§ **TO DO**: The response must contain every record, repeated exactly.

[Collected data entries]

-- Opening Marker --

Computed values

formula	space group	case	method	remark	calculated band gap [eV]	observed
ScTaGa2As2	F222, No. 22	ε_biax = +1.5% in the (100) plane	PBEsol	-	0.0	-
GaAl3O6	R3	-	r²SCAN	-	5.3	GaAl3O6 (alloy, R-3c): band gap = 7.88 eV (film, XPS energy-loss onset)
ordered Sn$_{1.5}$Si$_{1.5}$N$_4$	Pm, #6	+1.2% equibiaxial strain in (010)	HSE06@PBE	-	2.6	-
LaSi$_2$TaO$_8$	I-4m2, #119	-	HSE06	-	4.5	-
Ge$_2$N$_2$O	Cmc2$_1$, #36	+0.8% equibiaxial strain in (001)	HSE06@PBE	-	4.2	-
GeAsSe	-	2D slab, ΔL/L$_0$ = +2% along the in-plane direction orthogonal to a shortest lattice vector, other dimensions clamped	PBEsol	-	1.6	-
CdNi$_4$Ce	F-43m, #216	-1.5% axial strain in the [001] direction	PBEsol	-	0.0	-
MgSiO$_3$	C2/m, #12	(001) biaxial strain, ε$_∥$ = +4.5%, ε$_⊥$ = 0	PBEsol	-	3.8	unstrained MgSiO3 (enstatite, Pbca): band gap = 8.8 eV (300 K, normal-incidence specular reflectance)
Li$_7$SbO$_6$	R3, #146	-	LAK	-	4.7	-
4H-SiC	-	+1.5% equibiaxial strain in (0001)	GW (G0W0 from PBE)	-	3.1	unstrained SiC (4H, P63mc): band gap = 3.2 eV (300 K)
beta-quartz SiO$_2$	-	-	RPBE	-	5.7	SiO2 (phase not stated): band gap = 9.0 eV (indirect)
BiTeBr	P6$_3$mc, #186	constrained to the BiTeCl lattice	r2SCAN+rVV10	-	1.2	unstrained BiTeBr (P3m1): band gap = 0.47 eV (295 K, indirect, absorption edge)
BiTlSe$_2$	R-3m, #166	-	HSE06@PBE	-	0.6	-
ordered Hf$_{0.75}$Ti$_{0.25}$O$_2$	Cmmm, #65	-	LAK	-	3.3	-
ordered W$_{0.5}$Mo$_{0.5}$S$_2$	P-6m2, #187	(0001) biaxial strain, ε$_∥$ = +2.25%, ε$_⊥$ = 0	PBE+D3(BJ)	-	0.6	unstrained W0.5Mo0.5S2 (alloy, P63/mmc): band gap = 1.4 eV (photoluminescence at ambient conditions)
Ni$_3$PtSi$_4$	P4/mmm, #123	-	PBE	-	0.0	-
PtSnSe$_4$	C2/m, #12	-2.4% equibiaxial strain in (100)	PBE+D3(BJ)	doubtful: the gap is so narrow that the bands may be crossed or inverted	0.1	-
MoTi	Cmmm, #65	-1% equibiaxial strain in (001)	SCAN	-	0.0	-
cristobalite-type BPO$_4$	I-4, #82	-2% equibiaxial strain in (001)	HSE06@PBE	-	9.3	-
Ba2SnTiO6	P4/mmm	at 4 GPa	HSE06	-	3.3	-
MoTiTe$_4$	P-6m2, #187	under 6 GPa	LDA+SOC	-	0.0	-
CdSnGe$_2$N$_4$	Cm, #8	-	r²SCAN	-	0.5	-
cubic GeTe	Fm-3m	-	SCAN	doubtful: the gap is so narrow that the bands may be crossed or inverted	0.1	GeTe (amorphous): optical gap = 0.7 eV (amorphous)
ZrHfSi$_2$O$_8$	Pm, #6	-	rSCAN	-	5.2	-
CsLiCrO4	F-43m	+3% biaxial strain in the (111) plane, other dimensions held	HSEsol	-	4.1	-
GaAlPBi	Pmm2, #25	-	r2SCAN0	-	1.0	-
Fe$_2$GeO$_4$	Fd-3m, #227	constrained to the Co$_2$GeO$_4$ lattice	PBEsol	-	0.0	unstrained Fe2GeO4 (spinel, Fd-3m): optical gap = 2.3 eV (single crystal, approximate, optical absorption edge)
NiNaKF$_4$	I4mm, #107	-2% axial strain in the [110] direction	PBEsol	-	0.4	-
Ta$_2$O$_5$	Pmmn, #59	-	PBEsol	-	2.1	Ta2O5 (Amm2): band gap = 4.0 eV (powder, diffuse reflectance)
HfCd$_2$Li$_4$GeS$_8$	Pm, #6	under 0.5 GPa	PBEsol	-	2.4	-
Hf$_2$SrBaO$_6$	Fm-3m, #225	(110) biaxial strain, ε$_∥$ = +1.6%, ε$_⊥$ = 0	PBEsol	-	3.4	-
Nb$_3$TaS$_4$Se$_4$	P3m1, #156	(0001) biaxial strain, ε$_∥$ = +3.6%, ε$_⊥$ = 0	GFN1-xTB (tight binding)	-	0.0	-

-- Closing Marker --

§ **TASK SOLUTION**:
Computed values

formula	space group	case	method	remark	calculated band gap [eV]	observed
ScTaGa2As2	F222, No. 22	ε_biax = +1.5% in the (100) plane	PBEsol	-	0.0	-
GaAl3O6	R3	-	r²SCAN	-	5.3	GaAl3O6 (alloy, R-3c): band gap = 7.88 eV (film, XPS energy-loss onset)
ordered Sn$_{1.5}$Si$_{1.5}$N$_4$	Pm, #6	+1.2% equibiaxial strain in (010)	HSE06@PBE	-	2.6	-
LaSi$_2$TaO$_8$	I-4m2, #119	-	HSE06	-	4.5	-
Ge$_2$N$_2$O	Cmc2$_1$, #36	+0.8% equibiaxial strain in (001)	HSE06@PBE	-	4.2	-
GeAsSe	-	2D slab, ΔL/L$_0$ = +2% along the in-plane direction orthogonal to a shortest lattice vector, other dimensions clamped	PBEsol	-	1.6	-
CdNi$_4$Ce	F-43m, #216	-1.5% axial strain in the [001] direction	PBEsol	-	0.0	-
MgSiO$_3$	C2/m, #12	(001) biaxial strain, ε$_∥$ = +4.5%, ε$_⊥$ = 0	PBEsol	-	3.8	unstrained MgSiO3 (enstatite, Pbca): band gap = 8.8 eV (300 K, normal-incidence specular reflectance)
Li$_7$SbO$_6$	R3, #146	-	LAK	-	4.7	-
4H-SiC	-	+1.5% equibiaxial strain in (0001)	GW (G0W0 from PBE)	-	3.1	unstrained SiC (4H, P63mc): band gap = 3.2 eV (300 K)
beta-quartz SiO$_2$	-	-	RPBE	-	5.7	SiO2 (phase not stated): band gap = 9.0 eV (indirect)
BiTeBr	P6$_3$mc, #186	constrained to the BiTeCl lattice	r2SCAN+rVV10	-	1.2	unstrained BiTeBr (P3m1): band gap = 0.47 eV (295 K, indirect, absorption edge)
BiTlSe$_2$	R-3m, #166	-	HSE06@PBE	-	0.6	-
ordered Hf$_{0.75}$Ti$_{0.25}$O$_2$	Cmmm, #65	-	LAK	-	3.3	-
ordered W$_{0.5}$Mo$_{0.5}$S$_2$	P-6m2, #187	(0001) biaxial strain, ε$_∥$ = +2.25%, ε$_⊥$ = 0	PBE+D3(BJ)	-	0.6	unstrained W0.5Mo0.5S2 (alloy, P63/mmc): band gap = 1.4 eV (photoluminescence at ambient conditions)
Ni$_3$PtSi$_4$	P4/mmm, #123	-	PBE	-	0.0	-
PtSnSe$_4$	C2/m, #12	-2.4% equibiaxial strain in (100)	PBE+D3(BJ)	doubtful: the gap is so narrow that the bands may be crossed or inverted	0.1	-
MoTi	Cmmm, #65	-1% equibiaxial strain in (001)	SCAN	-	0.0	-
cristobalite-type BPO$_4$	I-4, #82	-2% equibiaxial strain in (001)	HSE06@PBE	-	9.3	-
Ba2SnTiO6	P4/mmm	at 4 GPa	HSE06	-	3.3	-
MoTiTe$_4$	P-6m2, #187	under 6 GPa	LDA+SOC	-	0.0	-
CdSnGe$_2$N$_4$	Cm, #8	-	r²SCAN	-	0.5	-
cubic GeTe	Fm-3m	-	SCAN	doubtful: the gap is so narrow that the bands may be crossed or inverted	0.1	GeTe (amorphous): optical gap = 0.7 eV (amorphous)
ZrHfSi$_2$O$_8$	Pm, #6	-	rSCAN	-	5.2	-
CsLiCrO4	F-43m	+3% biaxial strain in the (111) plane, other dimensions held	HSEsol	-	4.1	-
GaAlPBi	Pmm2, #25	-	r2SCAN0	-	1.0	-
Fe$_2$GeO$_4$	Fd-3m, #227	constrained to the Co$_2$GeO$_4$ lattice	PBEsol	-	0.0	unstrained Fe2GeO4 (spinel, Fd-3m): optical gap = 2.3 eV (single crystal, approximate, optical absorption edge)
NiNaKF$_4$	I4mm, #107	-2% axial strain in the [110] direction	PBEsol	-	0.4	-
Ta$_2$O$_5$	Pmmn, #59	-	PBEsol	-	2.1	Ta2O5 (Amm2): band gap = 4.0 eV (powder, diffuse reflectance)
HfCd$_2$Li$_4$GeS$_8$	Pm, #6	under 0.5 GPa	PBEsol	-	2.4	-
Hf$_2$SrBaO$_6$	Fm-3m, #225	(110) biaxial strain, ε$_∥$ = +1.6%, ε$_⊥$ = 0	PBEsol	-	3.4	-
Nb$_3$TaS$_4$Se$_4$	P3m1, #156	(0001) biaxial strain, ε$_∥$ = +3.6%, ε$_⊥$ = 0	GFN1-xTB (tight binding)	-	0.0	-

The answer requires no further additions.